▶ [Work instruction]:
Use the page on alert search to answer these short questions.
(a) In which database does the connector have to look up entity metadata?
(b) Which three kinds of less common metadata does the page give for looking up alerts?
(c) What should be read before running such searches?

▶ [Page excerpt]:
____________

Alert search

Before the connector can produce any meaningful information to import in OpenCTI, it has to look up entity metadata in Wazuh’s OpenSearch database. A typically use case in an automated setup, is to look up every new File and Artifact hash IoCs imported into OpenCTI. Other common IoCs are domain names and IPv4/IPv6 addresses. The connector has support for looking up all of these, along with many other observables.

It is also possible to look up alerts using less common metadata, like filenames, directory paths and process command lines. This can be helpful in an investigation, if you want to see where files, whose contents varies, has spread across systems, or where a process may have been run. This essentially makes OpenCTI into a search interface for OpenSearch, allowing you to search for alerts without having to craft complicated DSL queries yourself. Be sure to read the usage documentation below before doing so, and beware that “simple” searches may result in a lot of results (sightings), which in turn may create incidents depending your configuration.

____________

▶ [Data extracts]:
Simulation summary

| Compound | Symmetry | System | Functional | Mean magnitude of m<sub>s</sub>(Gd) inside atomic spheres [μ_B] |
|---|---|---|---|---|
| GdTa<sub>0.75</sub>Nb<sub>0.25</sub>O<sub>4</sub> | C2/c | statistically disordered mixed crystal | r2SCAN | 6.87 |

First-principles data

Ag2In2GeSe6 (space group Cc) by r2SCAN+rVV10 -> electron effective mass along a direction 6° from [10−1] 0.17 m0, electron effective mass along a direction 7° from [101] 0.20 m0, me* along b 0.21 m0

____________

▶ [Your solution]:
(a) Wazuh’s OpenSearch database
(b) Filenames, directory paths and process command lines
(c) The usage documentation